Most mothers would have thought about that upfront, but if it was a genuine oversight she would then change her plans.0 -
when they told us their date it was followed quickly by "we knew you wouldnt want a honeymoon and couldnt afford one anyway" so they did take it into consideration before booking and just decided for us that we werent going on one
I'm just annoyed with myself that i was too shocked to say anything then!
I doubt we'll actually skip their wedding as it'll be whinged about at every opertunity for the rest of our lives!
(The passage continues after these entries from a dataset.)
Computed values

compound; symmetry; system; functional; result; expt.
dwornikite (H2NiSO5); -; S_Ni[0] defect, 36-atom simulation cell; PBE; "total spin moment per cell 6 Bohr magnetons; largest atomic spin magnetic moment 1.637 Bohr magnetons"; -
orthorhombic TiRuO4; No. 65; -; r²SCAN; "lattice parameter along the a axis 6.495 angstrom; b lattice parameter 6.600 angstrom; unit-cell parameter c 2.962 angstrom; theoretical density 5.570 g/cc; mean NN distance 1.962 angstrom; minimum nearest-neighbour distance 1.945 angstrom"; -
CuAu-type NiPt (101) surface; -; 4.3 Å thick film; PBE; magnetic moment per atom 0.59 μB/atom; -
trigonal copper iodide; No. 156; atomically thin sheet, N = 2 layers; HSE06; ionization potential 5.57 eV; CuI (F-43m): ionisation energy = 6 eV (photoemission threshold)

I'm just going to keep my mouth shut for the time being - make sure my wedding is better / more personal than theirs - and look gorgeous at her wedding
as long as OH says "i do" then in reality i dont care about the rest!!!0 -
I'm glad things have worked out better and you get your venue to yourself! Your wedding will be beautiful and unique anyway. Your MIL must know planning her wedding for a week after yours was treading on your toes, it's not up to her whether you have a honeymoon! She sounds very controlling so that's something to watch out for! But it's good your OH is standing up to her and you have a positive attitude so I think dealing with this together could make you stronger.
We will probably stay in a nice local hotel for the weekend after our wedding and go for the proper honeymoon a few weeks later, because accommodation in Venice is much cheaper in December than our wedding month of November. You do not have to arrange your honeymoon around your MIL's wedding at all but if you do decide to attend you could do this and postpone your honeymoon a couple of weeks rather than cut it short. You guys need all the time away from her you can get!0 -
I have to say I think you are handling this really well! You are being so mature about the whole thing, and tbh I am not sure i would be able to act the same. I would be soo annoyed (and at being told that I wasn't having a honeymoon!!!) that I would go away, and that in some ways would be cutting of my nose to spite my face! Your H2B is very lucky!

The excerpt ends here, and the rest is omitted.